Reputation: 584
I'm developing spider for scraping some pages and i have issues with scrapy-pipeline.. I don't know why.. What's wrong in the script?
# -*- coding: utf-8 -*-
# Define your item pipelines here
#
# Don't forget to add your pipeline to the ITEM_PIPELINES setting
# See: http://doc.scrapy.org/en/latest/topics/item-pipeline.html
from scrapy.exceptions import DropItem
import sqlite3
con = None
class RealtybasePipeline(object):
def __init__(self):
self.setupDBCon()
self.createTables()
def process_item(self, item, spider):
self.storeInDb(item)
return item
def storeInDb(self, item):
dealerId = self.cur.lastrowid
self.storeSrealityInfoInDb(item)
self.storeDealerInfoInDb(item)
def storeSrealityInfoInDb(self, item):
self.cur.execute("INSERT INTO sreality(\
name, \
price, \
url, \
estateType, \
adress, \
createDate, \
source, \
dealerName, \
dealerMail, \
dealerPhoto, \
) \
VALUES( ?, ?, ?, ?, ?, ?, ?, ?, ? )", \
( \
item.get('name'),
item.get('price'),
item.get('url'),
item.get('estateType'),
item.get('adress'),
item.get('createDate'),
item.get('source'),
item.get('dealerName'),
item.get('dealerMail'),
item.get('dealerPhoto'),
))
self.con.commit()
def storeDealerInfoInDb(self, item):
self.cur.execute("INSERT INTO Actors(\
dealerName, \
dealerMail, \
dealerPhoto \
) \
VALUES(?,?,?)",
(
item.get('dealerName'),
item.get('dealerMail'),
item.get('dealerPhoto'),
))
self.con.commit()
def setupDBCon(self):
self.con = sqlite3.connect('test.db')
self.cur = self.con.cursor()
# this is the class destructor.
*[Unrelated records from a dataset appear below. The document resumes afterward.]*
Relaxed structures: P-43m Cu3TaTe4(110) on Fd-3m C(110)

1 cell of Cu3TaTe4(110) on 6 of C(110), with [001] along [1-1-1]; the film is strained by +4.3% and +4.3% in the plane and −2.8% along its normal. The learned potential PET-MAD placed the film on the substrate, for up to three pairs of terminations. DFT then relaxed up to 6 Å on each side of the interface, with the rest of the substrate held and the rest of the film rigid, and the same atoms of each slab alone.

The strained slab of P-43m Cu3TaTe4(110) alone (18 Cu, 6 Ta and 24 Te atoms), relaxed in r2SCAN+rVV10:
48
Lattice="5.0329 3.5588 0 -5.0329 7.1176 0 0 0 38.4" pbc="T T F"
Te 1.09 3.125 6.927
Cu -4.021 7.811 7.354
Te 2.303 6.605 8.976
Ta -0.254 2.217 9.055
Cu 2.289 3.991 9.087
Te -0.285 10.169 9.094
Te -1.5 6.658 10.973
Cu -1.494 4.003 11.055
Cu -3.967 7.6 11.085
Te 1.007 3.121 11.202
Ta -2.786 5.763 13.11
Te 2.232 6.664 13.109
Cu -0.245 7.564 13.111
Te -0.261 10.199 13.109
Te 1.019 3.116 15.044
Cu -1.455 4.033 15.139
Cu -3.969 7.589 15.141
Te -1.498 6.676 15.237
Ta -0.27 2.204 17.171
Cu 2.271 4.006 17.172
Te 2.256 6.64 17.17
Te -0.284 10.223 17.17
Te -1.498 6.675 19.105
Cu -1.453 4.031 19.202
Cu -3.971 7.592 19.2
Te 1.019 3.117 19.298
Ta -2.786 5.763 21.232
Te 2.232 6.664 21.231
Cu -0.245 7.564 21.232
Te -0.261 10.199 21.23
Te 1.019 3.116 23.166
Cu -1.455 4.033 23.26
Cu -3.969 7.589 23.262
Te -1.498 6.676 23.359
Ta -0.27 2.204 25.292
Cu 2.271 4.006 25.293
Te 2.256 6.64 25.291
Te -0.284 10.223 25.292
Te -1.506 6.682 27.192
Cu -1.428 4.045 27.3
Cu -3.996 7.582 27.33
Te 1.021 3.105 27.427
Ta -2.773 5.777 29.339
Te 2.235 6.607 29.289
Cu -0.22 7.556 29.309
Te -0.216 10.171 29.399
Cu -1.493 4.228 31.034
Te -1.405 6.657 31.475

It will get called automaticly by python's garbage collecter once this class is no longer used.
def __del__(self):
self.closeDB()
# I'm currently droping the tables if they exist before I run the script each time, so that
# I don't get duplicate info.
def createTables(self):
#self.dropSrealityTable()
#self.dropDealersTable()
self.createSrealityTable()
self.createDealersTable()
def createSrealityTable(self):
self.cur.execute("CREATE TABLE IF NOT EXISTS sreality(name TEXT PRIMARY KEY NOT NULL, \
price TEXT, \
url TEXT, \
photo TEXT, \
estateType TEXT, \
adress TEXT, \
createDate Text, \
source TEXT, \
dealerName TEXT, \
dealerMail TEXT, \
dealerPhoto TEXT, \
)")
def createDealersTable(self):
self.cur.execute("CREATE TABLE IF NOT EXISTS Actors(dealerName TEXT PRIMARY KEY NOT NULL, \
dealerMail TEXT, \
dealerPhoto TEXT )")
def dropSrealityTable(self):
self.cur.execute("DROP TABLE IF EXISTS sreality")
def dropDealersTable(self):
self.cur.execute("DROP TABLE IF EXISTS dealers")
def closeDB(self):
self.con.close()
After I run the spider, it throws me some errors..
File "/home/pr0n/Dropbox/realtyBase/realtyBase/pipelines.py", line 16, in __init__
self.createTables()
File "/home/pr0n/Dropbox/realtyBase/realtyBase/pipelines.py", line 83, in createTables
self.createSrealityTable()
File "/home/pr0n/Dropbox/realtyBase/realtyBase/pipelines.py", line 99, in createSrealityTable
)")
sqlite3.OperationalError: near ")": syntax error
Upvotes: 1
Views: 850
Reputation: 474021
There is an extra comma before the closing parenthesis:
self.cur.execute("CREATE TABLE IF NOT EXISTS sreality(name TEXT PRIMARY KEY NOT NULL, \
price TEXT, \
url TEXT, \
photo TEXT, \
estateType TEXT, \
adress TEXT, \
createDate Text, \
source TEXT, \
dealerName TEXT, \
dealerMail TEXT, \
dealerPhoto TEXT, \ # < HERE
)")
As a side point, to improve readability, you can write your multi-line query in triple quotes:
self.cur.execute("""
CREATE TABLE IF NOT EXISTS
sreality
(name TEXT PRIMARY KEY NOT NULL,
price TEXT,
url TEXT,
photo TEXT,
estateType TEXT,
adress TEXT,
createDate Text,
source TEXT,
dealerName TEXT,
dealerMail TEXT,
dealerPhoto TEXT)
""")
You may also consider abstracting it out with an ORM, like sqlalchemy
.
Upvotes: 2